= WHAT YOU ARE ASKED TO DO =
An exact copy of the whole listing is required.
╭─ SOURCE MATERIAL
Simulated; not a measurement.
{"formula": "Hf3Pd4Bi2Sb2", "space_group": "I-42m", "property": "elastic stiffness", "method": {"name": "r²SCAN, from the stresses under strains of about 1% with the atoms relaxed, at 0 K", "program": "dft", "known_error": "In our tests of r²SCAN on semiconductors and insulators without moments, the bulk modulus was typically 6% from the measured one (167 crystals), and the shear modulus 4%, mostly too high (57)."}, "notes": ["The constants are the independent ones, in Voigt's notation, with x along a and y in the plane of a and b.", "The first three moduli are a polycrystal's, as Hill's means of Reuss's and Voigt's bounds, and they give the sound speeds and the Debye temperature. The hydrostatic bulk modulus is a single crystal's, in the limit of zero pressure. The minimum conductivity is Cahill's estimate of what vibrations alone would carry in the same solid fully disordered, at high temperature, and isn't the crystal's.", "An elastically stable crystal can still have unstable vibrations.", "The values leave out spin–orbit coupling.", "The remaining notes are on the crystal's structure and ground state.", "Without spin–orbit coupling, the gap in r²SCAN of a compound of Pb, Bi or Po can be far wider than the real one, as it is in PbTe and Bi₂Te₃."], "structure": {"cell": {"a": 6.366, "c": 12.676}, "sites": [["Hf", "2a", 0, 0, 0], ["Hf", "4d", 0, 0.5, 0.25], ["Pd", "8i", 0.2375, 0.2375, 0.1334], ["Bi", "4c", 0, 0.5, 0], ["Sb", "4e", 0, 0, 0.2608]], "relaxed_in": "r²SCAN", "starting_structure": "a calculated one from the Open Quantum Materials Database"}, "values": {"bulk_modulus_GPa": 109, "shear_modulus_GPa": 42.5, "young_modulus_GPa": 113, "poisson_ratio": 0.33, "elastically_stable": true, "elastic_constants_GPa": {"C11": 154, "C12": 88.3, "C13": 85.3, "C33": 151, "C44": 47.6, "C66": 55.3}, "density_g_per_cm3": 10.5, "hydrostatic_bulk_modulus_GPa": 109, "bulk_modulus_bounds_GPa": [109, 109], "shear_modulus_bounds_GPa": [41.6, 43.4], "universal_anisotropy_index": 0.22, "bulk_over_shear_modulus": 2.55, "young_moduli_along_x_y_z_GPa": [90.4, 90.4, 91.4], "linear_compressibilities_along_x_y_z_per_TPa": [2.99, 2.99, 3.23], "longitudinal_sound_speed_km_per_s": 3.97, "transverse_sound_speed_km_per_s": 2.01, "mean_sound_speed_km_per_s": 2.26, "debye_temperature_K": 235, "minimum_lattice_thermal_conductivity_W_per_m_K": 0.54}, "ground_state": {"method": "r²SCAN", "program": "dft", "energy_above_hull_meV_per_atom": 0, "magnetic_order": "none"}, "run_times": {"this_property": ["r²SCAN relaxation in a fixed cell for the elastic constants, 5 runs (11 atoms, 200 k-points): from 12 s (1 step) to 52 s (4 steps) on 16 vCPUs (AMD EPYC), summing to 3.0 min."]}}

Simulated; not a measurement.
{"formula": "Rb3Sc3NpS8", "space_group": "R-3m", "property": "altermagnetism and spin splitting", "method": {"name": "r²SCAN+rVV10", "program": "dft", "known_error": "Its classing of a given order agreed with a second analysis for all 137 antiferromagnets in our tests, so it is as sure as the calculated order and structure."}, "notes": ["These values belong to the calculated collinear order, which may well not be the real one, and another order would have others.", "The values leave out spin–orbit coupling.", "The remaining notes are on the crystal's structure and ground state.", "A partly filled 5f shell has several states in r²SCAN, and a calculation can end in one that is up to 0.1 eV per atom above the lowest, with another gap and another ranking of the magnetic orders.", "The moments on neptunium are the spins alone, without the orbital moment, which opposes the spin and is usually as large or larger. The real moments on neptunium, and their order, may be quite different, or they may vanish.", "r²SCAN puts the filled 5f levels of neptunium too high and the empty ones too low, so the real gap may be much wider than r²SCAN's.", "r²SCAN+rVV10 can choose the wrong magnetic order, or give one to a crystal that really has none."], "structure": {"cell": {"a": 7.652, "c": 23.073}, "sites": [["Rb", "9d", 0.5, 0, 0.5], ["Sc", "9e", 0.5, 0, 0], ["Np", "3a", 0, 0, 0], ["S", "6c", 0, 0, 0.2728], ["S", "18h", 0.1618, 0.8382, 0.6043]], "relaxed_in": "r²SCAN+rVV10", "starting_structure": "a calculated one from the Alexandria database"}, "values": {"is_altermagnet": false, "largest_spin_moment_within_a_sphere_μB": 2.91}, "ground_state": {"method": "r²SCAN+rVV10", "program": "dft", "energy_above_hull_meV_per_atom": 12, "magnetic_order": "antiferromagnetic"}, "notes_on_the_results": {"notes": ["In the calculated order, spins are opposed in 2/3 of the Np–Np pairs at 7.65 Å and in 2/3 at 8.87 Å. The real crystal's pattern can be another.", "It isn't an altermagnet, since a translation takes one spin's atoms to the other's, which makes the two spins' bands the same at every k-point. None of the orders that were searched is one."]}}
╰─
= ANSWER TO THE EXERCISE =
Simulated; not a measurement.
{"formula": "Hf3Pd4Bi2Sb2", "space_group": "I-42m", "property": "elastic stiffness", "method": {"name": "r²SCAN, from the stresses under strains of about 1% with the atoms relaxed, at 0 K", "program": "dft", "known_error": "In our tests of r²SCAN on semiconductors and insulators without moments, the bulk modulus was typically 6% from the measured one (167 crystals), and the shear modulus 4%, mostly too high (57)."}, "notes": ["The constants are the independent ones, in Voigt's notation, with x along a and y in the plane of a and b.", "The first three moduli are a polycrystal's, as Hill's means of Reuss's and Voigt's bounds, and they give the sound speeds and the Debye temperature. The hydrostatic bulk modulus is a single crystal's, in the limit of zero pressure. The minimum conductivity is Cahill's estimate of what vibrations alone would carry in the same solid fully disordered, at high temperature, and isn't the crystal's.", "An elastically stable crystal can still have unstable vibrations.", "The values leave out spin–orbit coupling.", "The remaining notes are on the crystal's structure and ground state.", "Without spin–orbit coupling, the gap in r²SCAN of a compound of Pb, Bi or Po can be far wider than the real one, as it is in PbTe and Bi₂Te₃."], "structure": {"cell": {"a": 6.366, "c": 12.676}, "sites": [["Hf", "2a", 0, 0, 0], ["Hf", "4d", 0, 0.5, 0.25], ["Pd", "8i", 0.2375, 0.2375, 0.1334], ["Bi", "4c", 0, 0.5, 0], ["Sb", "4e", 0, 0, 0.2608]], "relaxed_in": "r²SCAN", "starting_structure": "a calculated one from the Open Quantum Materials Database"}, "values": {"bulk_modulus_GPa": 109, "shear_modulus_GPa": 42.5, "young_modulus_GPa": 113, "poisson_ratio": 0.33, "elastically_stable": true, "elastic_constants_GPa": {"C11": 154, "C12": 88.3, "C13": 85.3, "C33": 151, "C44": 47.6, "C66": 55.3}, "density_g_per_cm3": 10.5, "hydrostatic_bulk_modulus_GPa": 109, "bulk_modulus_bounds_GPa": [109, 109], "shear_modulus_bounds_GPa": [41.6, 43.4], "universal_anisotropy_index": 0.22, "bulk_over_shear_modulus": 2.55, "young_moduli_along_x_y_z_GPa": [90.4, 90.4, 91.4], "linear_compressibilities_along_x_y_z_per_TPa": [2.99, 2.99, 3.23], "longitudinal_sound_speed_km_per_s": 3.97, "transverse_sound_speed_km_per_s": 2.01, "mean_sound_speed_km_per_s": 2.26, "debye_temperature_K": 235, "minimum_lattice_thermal_conductivity_W_per_m_K": 0.54}, "ground_state": {"method": "r²SCAN", "program": "dft", "energy_above_hull_meV_per_atom": 0, "magnetic_order": "none"}, "run_times": {"this_property": ["r²SCAN relaxation in a fixed cell for the elastic constants, 5 runs (11 atoms, 200 k-points): from 12 s (1 step) to 52 s (4 steps) on 16 vCPUs (AMD EPYC), summing to 3.0 min."]}}

Simulated; not a measurement.
{"formula": "Rb3Sc3NpS8", "space_group": "R-3m", "property": "altermagnetism and spin splitting", "method": {"name": "r²SCAN+rVV10", "program": "dft", "known_error": "Its classing of a given order agreed with a second analysis for all 137 antiferromagnets in our tests, so it is as sure as the calculated order and structure."}, "notes": ["These values belong to the calculated collinear order, which may well not be the real one, and another order would have others.", "The values leave out spin–orbit coupling.", "The remaining notes are on the crystal's structure and ground state.", "A partly filled 5f shell has several states in r²SCAN, and a calculation can end in one that is up to 0.1 eV per atom above the lowest, with another gap and another ranking of the magnetic orders.", "The moments on neptunium are the spins alone, without the orbital moment, which opposes the spin and is usually as large or larger. The real moments on neptunium, and their order, may be quite different, or they may vanish.", "r²SCAN puts the filled 5f levels of neptunium too high and the empty ones too low, so the real gap may be much wider than r²SCAN's.", "r²SCAN+rVV10 can choose the wrong magnetic order, or give one to a crystal that really has none."], "structure": {"cell": {"a": 7.652, "c": 23.073}, "sites": [["Rb", "9d", 0.5, 0, 0.5], ["Sc", "9e", 0.5, 0, 0], ["Np", "3a", 0, 0, 0], ["S", "6c", 0, 0, 0.2728], ["S", "18h", 0.1618, 0.8382, 0.6043]], "relaxed_in": "r²SCAN+rVV10", "starting_structure": "a calculated one from the Alexandria database"}, "values": {"is_altermagnet": false, "largest_spin_moment_within_a_sphere_μB": 2.91}, "ground_state": {"method": "r²SCAN+rVV10", "program": "dft", "energy_above_hull_meV_per_atom": 12, "magnetic_order": "antiferromagnetic"}, "notes_on_the_results": {"notes": ["In the calculated order, spins are opposed in 2/3 of the Np–Np pairs at 7.65 Å and in 2/3 at 8.87 Å. The real crystal's pattern can be another.", "It isn't an altermagnet, since a translation takes one spin's atoms to the other's, which makes the two spins' bands the same at every k-point. None of the orders that were searched is one."]}}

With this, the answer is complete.